To close the gap between businesses’ need for qualified employees and the skills of unemployed job-seekers, substantial investments are needed in accessible, market-driven education and skills development programs. This brief outlines the need for employers, nonprofits and policy makers to align resources to create and strengthen programs — such as apprenticeships — to train low-skill adults for jobs that can help their families achieve financial stability.
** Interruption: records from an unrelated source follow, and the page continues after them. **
Relaxed surfaces of Ti6GaZn (P-6m2)

Miller indices refer to the conventional cell with roughly a = 5.7 Å, c = 4.6 Å. A slab's termination, or an adsorbate's site, needn't be the most stable one. Unless it was free, the lattice is the bulk crystal's, which may come from another functional.

A (0001) slab (3 Ga, 18 Ti and 3 Zn atoms, net moment 2.5 μB), relaxed in r2SCAN with the first 8 atoms held:
24
Lattice="5.6684 0 0 2.8174 4.9187 0 0 0 26.3437" pbc="T T F"
Zn 2.836 1.644 12.007
Ti 5.672 1.692 12.007
Ti 4.287 4.081 12.007
Ti 7.046 4.084 12.007
Ti 1.436 0.832 14.336
Ti 4.208 0.827 14.336
Ti 2.809 3.24 14.336
Ga 5.65 3.275 14.336
Zn 2.834 1.643 7.401
Ti 5.669 1.708 7.401
Ti 4.3 4.071 7.401
Ti 7.019 4.068 7.396
Ti 1.436 0.832 9.663
Ti 4.226 0.833 9.653
Ti 2.823 3.253 9.653
Ga 5.659 3.28 9.681
Zn 2.823 1.637 16.651
Ti 5.661 1.679 16.696
Ti 4.271 4.078 16.696
Ti 7.036 4.078 16.692
Ti 1.449 0.84 18.92
Ti 4.191 0.841 18.921
Ti 2.813 3.219 18.921
Ga 5.649 3.274 19.017

A (10-10) slab (3 Ga, 18 Ti and 3 Zn atoms, net moment 0.9 μB), relaxed in r2SCAN with the first 8 atoms held:
24
Lattice="4.6575 0 0 0 5.6852 0 0 0 27.8321" pbc="T T F"
Ti 2.329 0 12.254
Zn 2.329 2.843 12.292
Ti 0 1.448 13.069
Ti 0 4.237 13.069
Ti 2.329 1.462 14.77
Ti 2.329 4.223 14.77
Ga 0 2.843 15.545
Ti 0 0 15.578
Ti 2.329 2.843 7.363
Zn 2.329 0 7.46
Ti 0 1.38 8.218
Ti 0 4.305 8.218
Ti 2.329 1.39 9.837
Ti 2.329 4.295 9.837
Ga 0 0 10.644
Ti 0 2.843 10.665
Zn 2.329 0 17.205
Ti 2.329 2.843 17.154
Ti 0 1.405 17.975
Ti 0 4.28 17.975
Ti 2.329 1.373 19.654
Ti 2.329 4.312 19.654
Ga 0 0 20.391
Ti 0 2.843 20.473

A (20-21) slab (5 Ga, 30 Ti and 5 Zn atoms, net moment 0.7 μB), relaxed in r2SCAN with the first 8 atoms held:
40
Lattice="5.6852 0 0 2.8426 10.527 0 0 0 23.799" pbc="T T F"
Ti 2.843 1.063 11.74
Ga 5.685 1.079 11.71
Ti 4.29 6.353 11.689
Ti 7.08 6.353 11.689
Ti 1.38 3.5 12.11
Ti 4.305 3.5 12.11
Ti 2.843 8.794 12.053
Zn 5.685 8.776 12.087
Ti 5.704 3.366 7.399
Ga 2.869 3.554 7.407
Ti 7.23 8.665 7.429
Ti 2.911 0.876 7.631
Ti 4.393 8.742 7.558
Zn 5.732 0.558 7.784
Ti 4.229 5.892 7.761
Ti 7.152 5.856 7.788
Ti 4.29 2.242 9.484
Ti 1.416 2.278 9.468
Ti 5.691 7.438 9.626
Ga 2.861 7.518 9.557
Ti 7.094 9.891 9.83
Ti 2.845 4.745 9.872
Zn 5.685 4.664 9.888
Ti 4.254 9.918 9.94
Ti 4.31 10.462 13.82
Ti 2.825 5.11 13.928
Ga 5.664 5.181 13.887
Ti 7.197 10.481 14.03
Ti 5.698 2.419 14.157
Zn 2.827 2.324 14.254
Ti 4.216 7.593 14.307
Ti 6.994 7.575 14.32
Ti 1.403 3.962 16.005
Ti 4.274 3.961 16.014
Ga 5.6 9.264 16.037
Ti 2.741 8.973 16.146
Ti 1.131 1.042 16.188
Zn 2.784 6.28 16.344
Ti 4.017 1.161 16.431
Ti 5.639 6.48 16.359

A (30-31) slab (7 Ga, 42 Ti and 7 Zn atoms, net moment 12.5 μB), relaxed in r2SCAN with the first 24 atoms held:
56
Lattice="5.6852 0 0 2.8426 14.8081 0 0 0 24.7884" pbc="T T F"
Ti 4.29 7.446 10.435
Ti 7.08 7.446 10.435
Ti 2.843 9.914 10.437
Zn 5.685 9.901 10.473
Ga 5.685 2.232 11.229
Ti 2.843 2.221 11.26
Ti 1.38 4.686 11.269
Ti 4.305 4.686 11.269
Ti 4.29 11.841 11.977
Ti 7.08 11.841 11.977
Ti 2.843 14.308 11.98
Zn 5.685 14.296 12.016
Ti 2.843 6.616 12.802
Ga 5.685 6.626 12.771
Ti 4.305 9.08 12.811
Ti 7.065 9.08 12.811
Ti 1.448 1.428 13.52
Ti 4.237 1.428 13.52
Ti 5.685 3.895 13.522
Zn 2.843 3.882 13.558
Ti 2.843 11.01 14.345
Ga 5.685 11.021 14.313
Ti 4.305 13.475 14.353
Ti 7.065 13.475 14.353
Ti 2.843 1.271 7.446
Zn 5.685 1.081 7.493
Ti 4.247 13.481 7.489
Ti 7.124 13.481 7.489
Ti 5.685 8.203 8.217
Ga 2.843 8.334 8.217
Ti 4.231 10.708 8.209
Ti 7.14 10.708 8.209
Ti 1.408 3.107 8.922
Ti 4.277 3.107 8.922
Ti 2.843 5.614 8.852
Zn 5.685 5.52 9.007
Ti 1.393 0.278 9.705
Ti 4.292 0.278 9.705
Ga 2.843 12.63 9.706
Ti 5.685 12.623 9.759
Ti 5.685 8.304 15.002
Ti 1.426 5.824 15.082
Ti 4.26 5.824 15.082
Zn 2.843 8.277 15.088
Ga 2.843 0.588 15.839
Ti 5.685 0.517 15.937
Ti 1.456 3.002 15.905
Ti 4.229 3.002 15.905
Zn 2.843 12.551 16.534
Ti 5.685 12.741 16.536
Ti 4.277 10.169 16.599
Ti 7.093 10.169 16.599
Ti 1.428 7.373 17.289
Ti 4.257 7.373 17.289
Ti 5.685 4.752 17.417
Ga 2.843 4.954 17.351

In 2008, the average hourly wage for journeypersons who had completed apprenticeship was $23.94 — more than double the wage needed to lift a family of four out of poverty.
Lifetime Earnings Bump
Apprenticeship produces a positive lifetime earnings gain of $269,000 — two to three times the amount projected for community college students.
Lower Cost to Taxpayers
Federal government spending on displaced worker training through the Workforce Investment Act and related programs is 190 times the entire budget for the Office of Apprenticeship, even though enrollment numbers are roughly equal.
Statements & Quotations
Although the labor market is flush with out-of-work job seekers competing for few employment opportunities, businesses are still reporting difficulty finding qualified staff. This skills mismatch has persisted despite rising enrollment in postsecondary education and training programs.
While the federal government can play an important role in expanding and strengthening opportunities for the apprenticeship system, several states are taking proactive and innovative steps to (1) encourage employers to offer apprenticeships; (2) improve access to and success in apprenticeships, particularly for low-skilled and disadvantaged adults; and (3) enhance apprentices’ pathways to post secondary degrees and industry recognized credentials.